→ **REQUIRED WORK**:
A. Decide for each statement whether it agrees with the extract on Walter Benjamin, giving yes or no and quoting the deciding words exactly: (i) Benjamin rejected representation; (ii) Benjamin gave his address to the Institute for the Study of Fascism several years after socialist realism was sanctioned; (iii) the mimesis outlined is understood as coming from reproductive imitation.
B. In one or two sentences, explain what made Dadaism revolutionary in Benjamin's view and what category authenticity provided him with, according to the extract on Walter Benjamin.
C. List every German word that appears in the extract on Walter Benjamin, leaving out names of people.

One can act like one would like to live … I always acted what I longed for … acted for so long, and everything became the truth for me.

– Emmy Hennings, 1919

By the time Walter Benjamin described the body that speaks, it (the body) was fully torn and rent from organic closure, dismembered and achieving apocalyptic revelation only in death. Corporeal fragments comprised for Benjamin the ‘authenticity’ that he sought in art, rejecting representation in favour of the embrace and presentation of actuality even in ‘the tiniest authentic fragment of daily life [that] says more than paintings … [or] the text’. So by the time he presented his famous address on authorial production to the Institute for the Study of Fascism, in the same year that socialist realism was sanctioned by the Soviet Writers’ Congress, Benjamin was more than pleased to reflect upon what he recognised as being the ‘revolutionary strength of Dadaism [which] consisted in testing art for its authenticity’ – the Authentizität that provided him with the category in which a sense of modernist realism was assembled, nailed and pasted together out of the actual material of experience (although Benjamin's conception of ‘experience’ as basis for authenticity may ultimately have taken too much for granted, and merits its own discussion). And added to the quality of ‘authenticity’ was, crucially, the ‘actuality’ (‘topicality’) or Aktualität of the fragment delivered in context, revealing the aura of its topicality in a process devoid of pretence and which was infinitely more productive ‘than showing off the rather … petit bourgeois idea of education for the masses’. The mimesis here outlined is understood as having been generated from creative as opposed to reproductive imitation (Kant's nachfolgen rather than his nachahmen), or alternatively from the productive as opposed to reproductive imagination (Nietzsche), extending in the process beyond sign and referent, and into the realm of experience and actuality to reflect the conditions of its production.

→ **MATERIAL SUPPLIED**:

{"compound": "BaNi₃Zn₂", "space_group": "P6/mmm", "system": "neutral interstitial Ne atom, 36-atom host supercell", "method": "r2SCAN", "maximum atomic displacement in the host lattice [Å]": 1.274}
{"compound": "Ga₆Al₂N₅P₃", "space_group": "Cm", "system": "neutral Ga interstitial, 32-atom host supercell", "method": "BEEF-vdW", "average DOS within approximately ±0.4 eV of the Fermi level [states/eV per atom]": 0.119}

Computed values

Na₃Ba₂CaP₂Sb in No. 38
functional: r2SCAN+D4
cell volume per atom: 28.2 Å³/atom

Cs₅HBr₂F₂ in No. 12
functional: DFT (r2SCAN)
mean high-frequency relative permittivity: 2.524
polarization-averaged long-wavelength refractive index: 1.589

BaAuInGe₂ in No. 119
functional: BLYP
mean density of states in a window of roughly ±0.2 eV centred on EF: 0.248 states/eV per atom

HgSe in No. 62, (100) in-plane biaxial strain of -0.75%
functional: rVV10
cell volume per atom: 28.7 Å³/atom
expt.: unstrained HgSe (F-43m): volume = 27.98 Å³/atom (diffraction)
* Zr2Nb2WRe in #12: DFT (PBEsol) average Nb-site bond length (6 nearest neighbors) 2.714 Å
* Li4YNbO6 in #5: DFT (PBEsol) average Nb-site bond length (6 nearest neighbors) 1.997 Å
* HfNbSiGeO8 in #8: DFT (PBE) average Nb-site bond length (6 nearest neighbors) 2.047 Å
* NbPt3S6Se2 in #10: PBE+D3(BJ) average Nb-site bond length (6 nearest neighbors) 2.476 Å
* TaWNbP3 in #8: r2SCAN meta-GGA average Nb-site bond length (6 nearest neighbors) 2.514 Å
* NbPtSe2Te2 in P2/m: PBE+D3(BJ) average Nb-site bond length (6 nearest neighbors) 2.727 Å
* Li4SbNbO6 in C2: DFT (PBE) average Nb-site bond length (6 nearest neighbors) 2.021 Å
* Sr2ZrNbO6 in #12: DFT (PBE) average Nb-site bond length (6 nearest neighbors) 2.032 Å
* TaNb3S7Te in #8: r²SCAN+D3(BJ) average Nb-site bond length (6 nearest neighbors) 2.529 Å
* ZrNb3O8 in #10: DFT (PBEsol) average Nb-site bond length (6 nearest neighbors) 2.048 Å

Calculated properties

Crystal & Space group & System & Functional & Remark & Electron affinity [eV] \\
\hline
BaPtTeO$_6$ & P312 & (11$\bar{2}$0) facet, film thickness 7.9 Å & DFT-r2SCAN & doubtful: the cells may differ in a second way, such as a distortion that only some of them made, so their differences needn't come from the stated change & 4.93 \\
In3Ga2As2Sb3 & I-4m2 & (100) surface, 6.6 Å film & HISS & - & 4.50 \\
KCd$_2$F$_5$ & Immm & (100) facet, film thickness 8.7 Å & r2SCAN+D3(BJ)-ATM & - & 3.26 \\
LiSrP & P-6m2 & (11-20) surface, 6.4 Å film & r2SCAN+D4+SOC & - & 2.79 \\
RhAsP & P21/c & (100) surface, 10.9 Å film & DFT-HSE06 & - & 5.13 \\
CaMnF$_6$ & C2/m & (010) facet, film thickness 5.7 Å & r2SCAN+rVV10 & - & 5.53 \\
CuI & - & neutral iodine on the copper site in a sheet, 36-atom supercell & HISS & doubtful: a label or description may not fit the structure that was computed & 5.92 \\
Al2CS & I-42d & (110) surface, 10.6 Å film & rMS-RPBEl & - & 3.48 \\
InAlSe$_2$ & P$\bar{1}$ & (010) facet, film thickness 5.0 Å & DFT-r2SCAN & - & 3.61 \\
MgHg2Zn2Te5 & I-4m2 & (100) surface, 4.5 Å film & DFT-HSE06 & - & 3.32 \\
HgS & Pmn21 & (100) surface, 15.3 Å film & DFT-HSE06 & - & 4.43 \\
KMg2Cd2As3 & R-3m & (11-20) surface, 11.0 Å film & DFT (LDA) & - & 3.92 \\
HfTeH$_2$ & R3m & (11$\bar{2}$0) facet, film thickness 7.1 Å & DFT-HSE06 & - & 3.61 \\
Sr$_2$ZnO$_2$I$_2$ & I4/mmm & 2D sheet, 2 layers thick & DFT (LDA) & - & 4.03 \\
Cd$_2$ZnSe$_3$ & Cmc2$_1$ & (110) facet, film thickness 12.3 Å & DFT-r2SCAN & - & 4.17 \\
YSc$_4$N$_5$ & I4/m & (100) facet, film thickness 14.4 Å & rev-vdW-DF2 & - & 3.48 \\
RbAu$_2$PSe$_4$ & I222 & (010) facet, film thickness 4.0 Å & DFT-HSE06 & - & 2.87 \\
CaBiO$_2$I & I4mm & (100) facet, film thickness 4.0 Å & DFT-r2SCAN & - & 2.87 \\
InGaO$_2$ & R$\bar{3}$m & (11$\bar{2}$0) facet, film thickness 4.5 Å & DFT-HSE06 & - & 4.16 \\
MgPb$_2$I$_6$ & C2/m & 2D sheet, 1L & HSE06+D3 & - & 3.32 \\
Ga6Te2Se3S & Cm & sheet, 1 layer & SCAN+rVV10 & doubtful & 3.69 \\
TaMoSe$_4$ & Cm & 2D sheet, 2 layers thick & HSE06+D3(BJ) & doubtful: this k-mesh is coarse for a metal & 5.36 \\
Pb4CdS5 & Immm & (100) surface, 8.2 Å film & DFT-r2SCAN & - & 3.23 \\
AlAsSiS & - & 2D sheet & DFT (LDA) & doubtful & 4.00 \\
Mg3N2 & R-3c & (11-20) surface, 8.1 Å film & DFT-PBEsol & - & 2.55 \\
ZnGaNO & Pmc21 & (010) surface, 11.2 Å film & DFT-r2SCAN & - & 4.49 \\
RbHgF$_2$Br & P2$_1$/m & (110) facet, film thickness 3.9 Å & DFT-r2SCAN & - & 3.69 \\
InBiS$_2$ & C2/m & (010) facet, film thickness 7.4 Å & HISS & doubtful: this k-mesh is coarse for a metal & 4.41 \\
Li$_4$OBr$_2$ & I4/mmm & (100) facet, film thickness 7.8 Å & DFT-r2SCAN & - & 1.39 \\
CdClI & P2$_1$/m & 2D sheet, 1L & r2SCAN+D3(BJ) & - & 3.33 \\
BaYCuSe$_3$ & P2$_1$/m & (010) facet, film thickness 4.1 Å & HISS & - & 2.61 \\
Ba2Se3 & Cmc21 & (010) surface, 8.8 Å film & DFT-HSE06 & - & 3.48 \\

→ **ANSWERS BY ITEM NUMBER**:
A.
(i) Yes: "rejecting representation in favour of the embrace and presentation of actuality"
(ii) No: "in the same year that socialist realism was sanctioned by the Soviet Writers’ Congress"
(iii) No: "generated from creative as opposed to reproductive imitation"

B. Benjamin held that the revolutionary strength of Dadaism consisted in testing art for its authenticity. Authenticity provided him with the category in which a sense of modernist realism was assembled, nailed and pasted together out of the actual material of experience.

C.
- Authentizität
- Aktualität
- nachfolgen
- nachahmen